● **WHAT IS BEING ASKED**: Nothing but the lines from the one containing "Q: What does r2SCAN give for the YIn/AlGaN₂(0001̄)" through the one containing "0.228 states/eV per atom", both included, should be given again, each exactly as written below.

··· DATASET

Computed values

We ran r2SCAN on Ag<sub>7</sub>Zn<sub>2</sub>GaSn<sub>2</sub> (space group Cmmm, #65) and found that its reflectivity for light of wavelength 450 nm is 67 %, its reflectivity for light of wavelength 550 nm is 76 %, its reflectivity for light of wavelength 633 nm is 79 % and its reflectivity for light of wavelength 650 nm is 79 %. We ran r2SCAN+rVV10 on Cs<sub>2</sub>TeSe<sub>8</sub> (space group P-1, #2) and found that its theoretical minimum vertical gap between the valence and conduction bands is 0.56 eV and its theoretical band gap including spin-orbit coupling is 0.16 eV. When Rb<sub>3</sub>Ho(PO<sub>4</sub>)<sub>2</sub> (space group P-3m1, #164) is calculated with r2SCAN, the cell volume per atom is 16.1 Å3/atom. We ran r2SCAN on Y<sub>3</sub>MgC (space group Pm-3m, #221) and found that its optical absorption per unit volume of a small spherical particle in water between 400 and 700 nm is 15 μm²/μm³ and its optical absorption per unit volume of a small spherical particle in water between 700 and 1350 nm is 6.5 μm²/μm³. We ran r2SCAN on Pd6As (space group P4/mmm) and found that its plasma frequency is 4.54 eV, its v<sub>F</sub>,rms is 4.62 ×10⁵ m/s, its resistivity–mean free path product (ρλ) is 11.8 ×10⁻¹⁶ Ω m², its minimum plasma frequency is 4.17 eV, its maximum plasma energy ħω_p is 4.71 eV and its ρλ along the most favorable axis is 11.3 ×10⁻¹⁶ Ω m². When Na<sub>2</sub>CdZn<sub>2</sub>O<sub>4</sub> (space group C2/m, #12) is calculated with r2SCAN, the ΔE<sub>f</sub> is -1.49 eV per atom. When LaYCu<sub>2</sub>As<sub>4</sub> (space group P4mm, #99) is calculated with r2SCAN, the cell volume per atom is 19.8 Å3/atom. When CaBi<sub>2</sub>O<sub>6</sub> (space group P-31m, #162) is calculated with r2SCAN, the CBM effective mass is 0.40 mₑ. When ScInGeBr<sub>6</sub> (space group P312, #149) is calculated with r2SCAN+rVV10, the ΔE<sub>f</sub> is -1.19 eV per atom. We ran r2SCAN+rVV10 on C18H20CuN6O8 (space group P-1) and found that its copper site moment is 0.72 Bohr magnetons. We ran r2SCAN on KPdU<sub>2</sub>S<sub>4</sub> (space group Cmcm, #63) and found that its cell volume per atom is 23.8 Å3/atom. When Sr<sub>2</sub>LaNi<sub>4</sub>Ga<sub>2</sub> (space group C2/m, #12) is calculated with r2SCAN, the gallium 4s occupation number per atom is 1.4, the barycentre of the filled part of the Ga 4s band referenced to the Fermi energy is -6.81 eV, the gallium 4p occupation number per atom is 2.7 and the barycentre of the filled part of the Ga 4p band referenced to the Fermi energy is -2.57 eV. When AuSn<sub>5</sub>P<sub>4</sub> (space group I4/mmm, #139) is calculated with r2SCAN, the avg. Bader charge (Au) is -0.78 e, the avg. Bader charge (Sn) is 0.89 e and the avg. Bader charge (P) is -0.92 e. We ran r2SCAN+U+rVV10 on Na<sub>2</sub>InVCl<sub>6</sub> (space group P1, #1) and found that its occupied Cl 3p band centre relative to the VBM is -2.95 eV. When NiSnTe<sub>4</sub> (space group P2/m, #10) is calculated with r2SCAN+rVV10, the avg. Bader charge (Ni) is 0.11 e, the avg. Bader charge (Sn) is 0.78 e and the avg. Bader charge (Te) is -0.22 e. We ran HSE06 on Cu<sub>2</sub>WTe<sub>4</sub> (space group I-42m, #121) and found that its theoretical minimum vertical gap between the valence and conduction bands is 1.30 eV, its theoretical band gap including spin-orbit coupling is 0.93 eV and its theoretical lowest direct bandgap including spin-orbit interaction is 1.19 eV.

- Gd5Ru2O12 (C2/m): r2SCAN attenuation length at a wavelength of 30.4 nm from time-dependent DFT 12.4 nm, attenuation length at a wavelength of 58.4 nm from time-dependent DFT 9.9 nm, TDDFT reflectance at 30.4 nm 2.54 %, TDDFT reflectance at 58.4 nm 5.1 %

{"compound": "Rh4NiAg5", "space_group": "P3m1, no. 156", "method": "r²SCAN+rVV10", "remark": "doubtful", "magnetic moment per atom [Bohr magnetons per atom]": 0.17}
{"compound": "La2Mn2O5", "space_group": "Pbam, no. 55", "system": "[001], [010] shear strain component = +1.5%", "method": "HSE", "calculated Eg [eV]": 0.00}
{"compound": "LuZnGe", "space_group": "P63/mmc, no. 194", "system": "in the unit cell of LaZnGe", "method": "PBEsol+SOC", "density of states within about 0.2 eV of the Fermi energy [states/eV per atom]": 0.441}
{"compound": "LaCo2SiN", "space_group": "Cmcm, no. 63", "system": "in the unit cell of LaMn2SiN", "method": "HSE", "magnetic moment per atom [Bohr magnetons per atom]": 0.86}
{"compound": "HgFeC4N4S4", "space_group": "I-4, no. 82", "method": "r²SCAN", "formation energy per atom [eV/atom]": 0.09}
{"compound": "NbMoCr3C2", "space_group": "Cm, no. 8", "system": "uniaxial [001] strain of +2%, laterally clamped", "method": "GGA-PBEsol", "strain energy Es [meV/atom]": 4.589, "axial stress under uniaxial loading (tensile positive) [GPa]": 6.868}
{"compound": "PbMnWO6", "space_group": "P312, no. 149", "system": "moments alternating up-down-up-down", "method": "r²SCAN", "magnetic moment per atom [Bohr magnetons per atom]": 0.00}
{"compound": "MgPd3Cu2", "space_group": "P-3m1, no. 164", "system": "(10-10)-plane biaxial strain: +4.5%", "method": "rSCAN", "strain energy Es [meV/atom]": 33.81, "mean in-plane stress (negative in compression) [GPa]": 8.154}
[DFT-LDA] Se (P3121): calculated minimum direct energy gap = 0.265 eV [expt.: smallest direct gap = 1.95 eV (at an unstated temperature)]
[GW (G0W0 from PBE)] Na2Te (Fm-3m): calculated minimum direct energy gap = 3.359 eV
[DFT (PBEsol)] CrMoN2 (Pmm2), (001)-plane biaxial strain: -1%: electronic DOS in a window of about ±0.2 eV centered on the Fermi energy = 0.627 states/eV per atom, Fermi velocity averaged over the Fermi surface = 3.480 10⁵ m/s
[DFT (r2SCAN)] HfZrTi2Se8 (C222), -2.25% biaxial strain in the (010) plane, other dimensions held: average distance from each atom to its closest neighbor = 2.544 angstrom, min. Ti–1NN distance = 2.535 angstrom, largest Ti–ligand distance in the first coordination shell = 2.551 angstrom
[DFT (PBEsol)] FePt3 (P4/mmm), ε_[001] = +0.8%, uniaxial: magnetic moment per atom = 0.0 μB/atom [expt.: unstrained Fe0.25Pt0.75 (alloy, Fm-3m): saturation moment per atom = 0.94 μB (4.2 K, magnetization)]
[DFT (PBEsol)] ordered BeZnS0.5Te1.5 (Cm), (001)-plane biaxial strain: +2%: atomic volume = 23 Å3/atom
[PBEsol+D3(BJ)] gamma-P3N5 (Imm2), +2.4% biaxial strain in the (001) plane, other dimensions held (remark: doubtful): directionally averaged hole effective mass (harmonic mean) = 1.111 m_e
[DFT (PBEsol)] WOS (Cmmm), +2% uniaxial strain along [100]: atomic volume = 14 Å3/atom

DFT results

Task: estimate the HSE06 result for monoclinic HfO₂, space group P21/c, doped with calcium (3.12% of cation sites) and containing 1.56% compensating oxygen vacancies (fully relaxed, single Hf₃₁CaO₆₃ SQS).
Answer: mean static dielectric constant at fixed strain 16.8, smallest eigenvalue of the static ε_r tensor at zero strain change 14.4, intermediate principal static dielectric constant at constant strain 17.5 and maximum principal value of the clamped static dielectric tensor (constant strain) 18.7

Q: What does LDA give for the perovskite polymorph of CaZrO₃ (film orientation: (001), biaxial strain: +2%, space group: P21/m, axes: pseudocubic with a ≤ b, single domain, fixed strain, 0 K) (remark: not checked against measurements)?
A: The directionally averaged static relative permittivity ε_r is 71.3, the out-of-plane static κ is 25.7, the zero-frequency relative permittivity along a is 41.0, the static permittivity in the b direction is 147 and the c-axis static κ is 25.6.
First-principles data

According to DFT (r2SCAN), Be13Tb in Fm-3c (remark: metallic, and in good metals electrons carry most of the heat) has a Pugh's ratio B/G of 0.86, a longitudinal speed of sound of 9.17 km s⁻¹, a vt of 6.19 km s⁻¹, an average sound speed v_avg of 6.75 km s⁻¹, a T_Debye of 950 K and a minimum phonon thermal conductivity of 2.7 W m-1 K-1.
According to DFT (r2SCAN), Nb3Mo3AlSn in R3 (remark: metallic, and in good metals electrons carry most of the heat) has a Pugh's ratio B/G of 2.11, a longitudinal speed of sound of 6.09 km s⁻¹, a vt of 3.28 km s⁻¹, an average sound speed v_avg of 3.67 km s⁻¹, a T_Debye of 425 K and a minimum phonon thermal conductivity of 1.1 W m-1 K-1.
First-principles data

r²SCAN predicts that La17 O36 Sn6 V1 (space group P1) (remark: the magnetic order is undecided) has a largest atomic magnetic moment of 1.44 μ_B, a net magnetization of 0.02 T and a ferromagnetic stabilization energy relative to the lowest competing magnetic order of 0.0 meV per magnetic atom.
HSE06 gives Ag1 O8 Tm1 W2 (space group P2/c) (remark: 4f levels left out) a calculated Eg of 3.34 eV.
r²SCAN gives O1 Ta1 Zr3 (space group Pm-3m) a bulk modulus B of 156 GPa.
r²SCAN gives Cd1 O4 Sb2 (space group P4_2/mbc) a formation energy of -1.37 eV/atom.
QSGW gives Ag1 Ga1 S5 Zn3 (space group P1) a lowest direct quasiparticle bandgap at the QSGW level of 3.68 eV.
r2SCAN+rVV10 predicts that Y2MgTe4 (space group Imma) has a mean atomic volume of 31.9 Å3/atom.
r2SCAN, against HSE06's band edges predicts that a copper-on-gallium substitution in beta-Ga2O3 has a donor ionization energy of 3.70 eV, an acceptor level position above Ev of 2.65 eV, a min(ET − EV, EC − ET) for the deepest defect level of 1.53 eV, a defect emission peak energy of 1.82 eV and a classical carrier capture barrier ΔEb of 1.01 eV.
HSE06+D3 gives B31 N32 Sb1 (space group Imm2) (remark: the magnetic order is undecided) a magnetic moment of 0.03 μ_B/atom.
r²SCAN gives a (2 2 -1)-oriented O3 Si1 V1 surface (space group C2/c) an ionization energy of 4.17 eV.
r2SCANh predicts that Cu16 Ge8 O1 S31 Zn8 (space group Cm) has a magnetic moment of 0.00 μ_B/atom.
r²SCAN gives Hf3 O32 Sr24 W1 (space group P4/mmm) (remark: the magnetic order is undecided) a magnetic moment of 0.03 μ_B/atom.
r2SCAN+rVV10, without spin-orbit coupling, over all directions predicts that Ga3 N5 Sr3 (space group P-1) has a CBM effective mass of 0.24 m0.
r2SCAN+U gives LiY5Mo2O12 (space group Cm) a mean atomic volume of 12.7 Å3/atom.
r²SCAN predicts that a (11-24)-oriented Cu1 Ga1 Hf1 surface (space group P6_3/mmc) has an E_vac − EF of 4.08 eV.
HSE06 predicts that Al1 Ge1 O3 (space group P-31m) has a calculated lowest direct bandgap of 5.09 eV.
r²SCAN gives Mn1 Na2 O2 (space group C2/c) a bulk modulus B of 67 GPa.
r²SCAN gives scheelite-type NaYMo2O8 (space group I-4) a shear modulus G of 40 GPa and a Young modulus of 104 GPa.
HSEsol predicts that Mg8 O1 Sb15 Sn8 (space group C2) has a magnetic moment of 0.00 μ_B/atom.
r²SCAN gives a (02-21)-oriented Co3 Ga2 surface (space group R-3m) a surface energy of 1.67 J m-2.
PBEsol gives C2 Hf4 Si1 (space group Cmcm) a mass density of 12.03 g/cm^3, a decomposition energy ΔEd (compound minus competing phases) of 59 meV/atom and a density of states at the Fermi energy of 0.37 per eV per atom.
r²SCAN gives Al1 N3 Si1 Sr1 (space group Cc) a magnetic moment of 0.00 μ_B/atom.
r2SCANh predicts that Y27GeN26 (space group Fm-3m) has a mass density of 5.83 g/cm^3 and a decomposition energy ΔEd (compound minus competing phases) of 82 meV/atom.
r2SCAN+rVV10 gives SeO2 (space group P42/mbc) a formation energy of -0.75 eV/atom. In experiments on SeO2 (P42/mbc), the formation enthalpy is -56.33 kcal/mol (298 K).
r²SCAN gives Ba2InGaO5 (space group Imma) a calculated lowest direct bandgap of 2.11 eV.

First-principles data

1. BaCuSO [Pmmm], -0.75% uniaxial strain along [001]: HSE03+SOC average volume per atom 20 A^3/atom
2. LiAgGa2Se4 [I-4]: MACE-MPA-0 (machine-learned potential) average volume per atom 25 A^3/atom
3. CuIn5S4Se4 [P-42m]: SevenNet-0 (machine-learned potential) second-order elastic constant C44 18.45 GPa, polycrystalline Poisson's ratio ν (Hill average) 0.294, polycrystalline longitudinal sound velocity 3.236 km/s, polycrystalline transverse sound velocity 1.749 km/s, Debye temperature Θ_D from the average sound velocity 192.8 K
4. HfSc2PdCu2Zn3 [Amm2], under biaxial strain of +0.75% in the (001) plane: GGA-PBEsol computed band gap 0.0 eV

Formula; Symmetry; Theory; Volume per atom [Å³/atom]
BaCu2Si; P63/mmc; OFR2; 20.7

Simulation summary

Q: What does r²SCAN give for FeInMg₃N₄ in P2₁/c?
A: The calculated density is 4.56 g/cm3, the energy relative to competing phases is 23 meV per atom and the atomisation energy per atom is 4.04 eV/atom.

Q: What does r²SCAN+U give for Fe₄MnO₈Ra in P31c?
A: The bulk modulus is 139 GPa.

Q: What does r²SCAN give for Ge₃Zr in I4/mmm?
A: The net magnetization is 0.00 μ_B/atom.

Task: estimate the r²SCAN result for Y2Rh3Pt3B4 in P6/mmm.
Answer: net magnetization 0.00 μ_B/atom

Task: estimate the r²SCAN result for AlHf₃N₅ in Pm.
Answer: computed lowest direct bandgap 1.30 eV

Task: estimate the r²SCAN result for F₆KNaTi in P4/nmm.
Answer: volume per atom 15.8 Å^3/atom

Task: estimate the r²SCAN+rVV10 result for Lu₂O₄Sn in Pmmn.
Answer: volume per atom 15.1 Å^3/atom

Q: What does r²SCAN give for the (100) surface of Ti5NbNi4 in P4/m (no spin)?
A: The surface formation energy is 2.28 J/m².

Q: What does anisotropic Eliashberg theory in r²SCAN give for CoPdAs in P-62m?
A: The superconducting transition temperature from anisotropic Eliashberg theory with the r2SCAN functional is 0.0 K.

Task: estimate the G0W0 with spin-orbit coupling result for Ge₃Ir₂Te₃ in R3̄.
Answer: computed energy band gap 1.34 eV

Q: What does r²SCAN give for FeMoSi in Cmcm?
A: The net magnetization is 0.00 μ_B/atom.

Task: estimate the r²SCAN result for MgMoO in Ima2.
Answer: net magnetization 0.07 μ_B/atom

Task: estimate the PBEsol+DMFT at 600 K with a fixed double counting, paramagnetic result for Mn2FeB2 in P4/mbm (double counting: fixed, bands: pbesol, kelvin: 600).
Answer: energy gap from paramagnetic DMFT 0.0 eV, DMFT quasiparticle mass enhancement m*/mb 3.36, γ_DMFT per f.u. 86.7 mJ/(mol K²), long-lived local magnetic moment (DMFT) 1.37 μ_B and instantaneous local moment from dynamical mean-field theory 2.32 μ_B

Q: What does r²SCAN+rVV10 give for Zn3Te2Se in Cc?
A: The net magnetization is 0.00 μ_B/atom.

Task: estimate the r²SCAN result for the (101̄) AsGaMn₂Ni₂ surface in P2₁/m.
Answer: surface formation energy 1.22 J/m²

Task: estimate the r²SCAN+rVV10 result for Se₂Te₃Zn₅ in P1.
Answer: enthalpy of formation -0.64 eV/atom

DFT results

Formula; Space group; System; Method; Remark; Result; experiment
platinum sulfide PtS; F-43m, No. 216; -; RPA@r²SCAN; -; energy relative to the P42/mmc structure 629.5 meV/atom; -
Fe3CoNi8 intermetallic; Cmmm, No. 65; biaxial ε_∥ = +1%, (001) plane; PBEsol; -; volume 10.7 Å³ per atom; -
Nb8Re intermetallic; I4/mmm, No. 139; P = 16 GPa; r2SCAN; -; calculated band gap 0.00 eV; -
C15 TaV2; -; -; PBEsol; -; volume 14.6 Å³ per atom; volume 15.29 Å³/atom (diffraction)
yttrium aluminum gallium nitride YAlGaN3; Imm2, No. 44; -; PBEsol; -; volume 10.9 Å³ per atom; -
Sn4TiS4Se6; P3m1, No. 156; -; rev-vdW-DF2; -; calculated smallest direct gap 0.359 eV; -
W2Pd2AgAu intermetallic; Imma, No. 74; P = 4 GPa; PET-OMat-S (machine-learned potential); -; volume 15.9 Å³ per atom; -
Li2GeTe3; P1; -; WC; doubtful; hole mass (harmonic mean over directions) 0.809 m_e; -
strontium scandium sulfide SrScS2; R-3m, No. 166; -; HSE06; -; bulk modulus 77 GPa; -
LiIn3P2Te2; P-4m2, No. 115; -; PBEsol; -; elastic Debye temperature 200.0 K; -
rubidium scandium telluride RbScTe2; P6_3/mmc, No. 194; -; GW (G₀W₀@HSE06); -; calculated smallest direct gap 2.783 eV; -
C12H4F4At2O2; P-1, No. 2; -; PET-MAD-S 1.6+D3(BJ) (machine-learned potential); -; lowest optical phonon at the zone centre (negative if imaginary) 30.21 cm⁻¹; -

DFT results

Task: estimate the r2SCAN result for the NiSi/4H-SiC(0001) metal-semiconductor junction.
Answer: interfacial energy 1.93 J/m²

Q: What does r2SCAN give for the AuGa/Ga₂AsP(110) metal-semiconductor junction?
A: The interfacial energy is 0.80 J/m².

Q: What does r2SCAN give for the YIn/AlGaN₂(0001̄) metal-semiconductor junction?
A: The interfacial energy is 0.60 J/m².

Q: What does r2SCAN give for TiRu on 4H-SiC(000-1)?
A: The interfacial energy is 2.51 J/m².

Task: estimate the r2SCAN result for LaSi on Si(001), with segregated Pt.
Answer: interfacial energy 0.16 J/m²

Q: What does r2SCAN give for PdSi on Si(001), with segregated F?
A: The interfacial energy is 0.27 J/m².

Q: What does r2SCAN give for the Rh/GaP(001) metal-semiconductor junction?
A: The interfacial energy is -1.00 J/m².

Task: estimate the r2SCAN result for the ZrSi₂/6H-SiC(0001̄) metal-semiconductor junction.
Answer: interfacial energy 1.72 J/m²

## Ge3 N8 Si3 [No. 146], [0001], [11-20] shear strain component = +4.5%
AM05 results
calculated band gap: 2.95 eV

## B2 HfRu [Pm-3m]
DFT (LDA) results
density of states within about 0.2 eV of the Fermi level: 0.228 states/eV per atom
mean Fermi velocity: 6.751 10⁵ m/s

## Fe8 Mo3 Ti1 [No. 156], ε_[0001] = -1.5%, uniaxial
PET-OMat-S (machine-learned potential) results
volume: 12.2 Å³/atom

## cadmoselite (CdSe), ε_[0001] = -3%, uniaxial
HSE06@PBE results
calculated band gap: 1.46 eV
measured: unstrained CdSe (α, P63mc): band gap = 1.74 eV (298 K)

## Fe1 Sn2 [No. 69]
WC results
magnetic moment: 0.00 μB/atom

## As1 In3 P2 [No. 44]
PBE+D4 results
lowest optical phonon at the zone centre (negative if imaginary): 53.68 cm⁻¹

## Heusler AuAgZn2
DFT-r2SCAN results
bulk modulus: 124 GPa

## As3 Ba1 La3 S1 [No. 187]
DFT-HSE06 results
calculated band gap: 1.23 eV

## Re1 S2 Se2 Ta1 [No. 156]
PBE+D3(BJ) results
density of states within about 0.2 eV of the Fermi level: 0.711 states/eV per atom
spin polarisation near the Fermi level: 9.25 %
largest spin moment on one atom: 0.241 μB

## Ti2SSe3, sheet, -1.5% uniaxial strain in its plane, at right angles to a shortest lattice vector
PET-OMAD-S (machine-learned potential) results
energy relative to the unstrained cell: 1.367 meV/atom
uniaxial stress, positive in tension: -0.872 N/m

## Cs2SnI6 double perovskite
WC results
lowest optical phonon at the zone centre (negative if imaginary): 12.61 cm⁻¹

## O3 Ti1 Y1 [No. 221]
DFT-PBE results
volume: 11.7 Å³/atom
measured: O3 Ti1 Y1 (Pnma): volume = 11.47 Å³/atom (127 K, diffraction)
First-principles data

optB88-vdW predicts that Pt₄Cr in I4/m, tetragonal (remark: not the ground state) has an electronic density of states near the Fermi level (within about 0.2 eV) of 1.382 states/eV per atom, an electron spin polarization in an energy window around E_F of 12.33 % and a largest on-site spin moment of 1.894 Bohr magnetons.
r2SCAN+SOC predicts that Lu4SbSe3 in I4/mmm has a heat of formation of -1.62 eV per atom.
MACE-MPA-0 (machine-learned potential) predicts that BeO₂ in Pa-3, cubic has a lowest optical-branch frequency at the BZ center (negative for an imaginary mode) of -110.6 cm⁻¹.
HSE06+D3(BJ) predicts that C₁₆H₂₂Br₆F₂Sb₂Sn in P-1, triclinic has a computed energy band gap of 2.97 eV.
First-principles data

[HSE06 on r²SCAN+rVV10 geometries] rs-AlN doped with 8.33 cation% Be and 8.33 anion% O, no applied stress, one SQS realization with cell contents Al44Be4N44O4 (remark: the same calculation in r2SCAN+rVV10 missed its lab check): energy relative to the wurtzite phase = 300.1 meV per formula unit
[LDA] Gd-doped zinc-blende AlN (25% of cations replaced), no applied stress, one SQS realization with cell contents Al36Gd12N48 (remark: not checked against measurements): energy relative to the wurtzite phase = 104.2 meV per formula unit
[r2SCAN] GaN in the flat-layer P6_3/mmc-type hexagonal structure (planarity imposed), 33.3% of cation sites occupied by Y, no applied stress, one SQS realization with cell contents Ga32Y16N48 (remark: not checked against measurements): energy relative to the wurtzite phase = 256.4 meV per formula unit
[r²SCAN+rVV10] La-doped zinc-blende Al0.75Sc0.25N (4.17% of cations replaced), no applied stress, one SQS realization with cell contents Al34Sc12La2N48 (remark: not checked against measurements): energy relative to the wurtzite phase = 112.3 meV per formula unit
[r2SCAN] AlN in the flat-layer P6_3/mmc-type hexagonal structure (planarity imposed), 16.7% of cation sites occupied by Gd, no applied stress, one SQS realization with cell contents Al40Gd8N48 (remark: not checked against measurements): energy relative to the wurtzite phase = 274.0 meV per formula unit
[LDA] Mg+V co-substituted AlN in the zinc blende structure (cation site fractions: Mg 4.17%, V 2.08%), no applied stress, one SQS realization with cell contents Al45Mg2VN48 (remark: not checked against measurements): energy relative to the wurtzite phase = 56.2 meV per formula unit
[PBEsol] B3 (zinc blende) Al0.67Sc0.33N containing 6.25 at.% substitutional Zn (cation-site basis) and 2.08% compensating V_N (N-site basis), no applied stress, one SQS realization with cell contents Al29Sc16Zn3N47 (remark: not checked against measurements): energy relative to the wurtzite phase = 106.2 meV per formula unit
[r²SCAN+rVV10] ZnO in the flat-layer P6_3/mmc-type hexagonal structure (planarity imposed), 33.3% of cation sites occupied by Be, no applied stress, one SQS realization with cell contents Zn32Be16O48 (remark: not checked against measurements): energy relative to the wurtzite phase = 208.8 meV per formula unit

We ran r²SCAN + spin-orbit coupling on Sr3PbCl8 (I4/mmm) and found that its spin-splitting energy ΔE (VB) is 0.00 meV, its k-linear spin-splitting coefficient of the valence band is 0.00 eV Å, its conduction-electron spin splitting is 0.00 meV and its spin-splitting strength α in the conduction band is 0.00 eV Å.

When RbAg2F7 (C2/c) is calculated with r²SCAN + spin-orbit coupling, the spin-splitting energy ΔE (VB) is 0.00 meV, the k-linear spin-splitting coefficient of the valence band is 0.00 eV Å, the conduction-electron spin splitting is 0.00 meV and the spin-splitting strength α in the conduction band is 0.00 eV Å.

We ran r²SCAN + spin-orbit coupling on Bi₃TeBr₇ (P3m1, trigonal) and found that its spin-splitting energy ΔE (VB) is 130 meV, its conduction-electron spin splitting is 0.00 meV and its spin-splitting strength α in the conduction band is 0.14 eV Å.

We ran r²SCAN + spin-orbit coupling on KZn₂Br₅ (P2₁/m, monoclinic) and found that its spin-splitting energy ΔE (VB) is 0.00 meV, its k-linear spin-splitting coefficient of the valence band is 0.00 eV Å, its conduction-electron spin splitting is 0.00 meV and its spin-splitting strength α in the conduction band is 0.00 eV Å.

When HfZr2SSe3Te2 (space group Cm) is calculated with PET-OMat-S (machine-learned potential) (remark: doubtful: it includes the strain energy of another functional's geometry), the energy of mixing from Hf3SSe3Te2 and Zr3SSe3Te2 in the Cm structure is -3.461 meV/atom.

crystal	symmetry	theory	remark	formation enthalpy [eV atom⁻¹]
monoclinic C<sub>18</sub>H<sub>16</sub>Se<sub>2</sub>	P2<sub>1</sub>/c	PBEsol+D3	doubtful: it includes the strain energy of another functional's geometry	0.0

······

● **RESPONSE TO THE EXERCISE**:
Q: What does r2SCAN give for the YIn/AlGaN₂(0001̄) metal-semiconductor junction?
A: The interfacial energy is 0.60 J/m².

Q: What does r2SCAN give for TiRu on 4H-SiC(000-1)?
A: The interfacial energy is 2.51 J/m².

Task: estimate the r2SCAN result for LaSi on Si(001), with segregated Pt.
Answer: interfacial energy 0.16 J/m²

Q: What does r2SCAN give for PdSi on Si(001), with segregated F?
A: The interfacial energy is 0.27 J/m².

Q: What does r2SCAN give for the Rh/GaP(001) metal-semiconductor junction?
A: The interfacial energy is -1.00 J/m².

Task: estimate the r2SCAN result for the ZrSi₂/6H-SiC(0001̄) metal-semiconductor junction.
Answer: interfacial energy 1.72 J/m²

## Ge3 N8 Si3 [No. 146], [0001], [11-20] shear strain component = +4.5%
AM05 results
calculated band gap: 2.95 eV

## B2 HfRu [Pm-3m]
DFT (LDA) results
density of states within about 0.2 eV of the Fermi level: 0.228 states/eV per atom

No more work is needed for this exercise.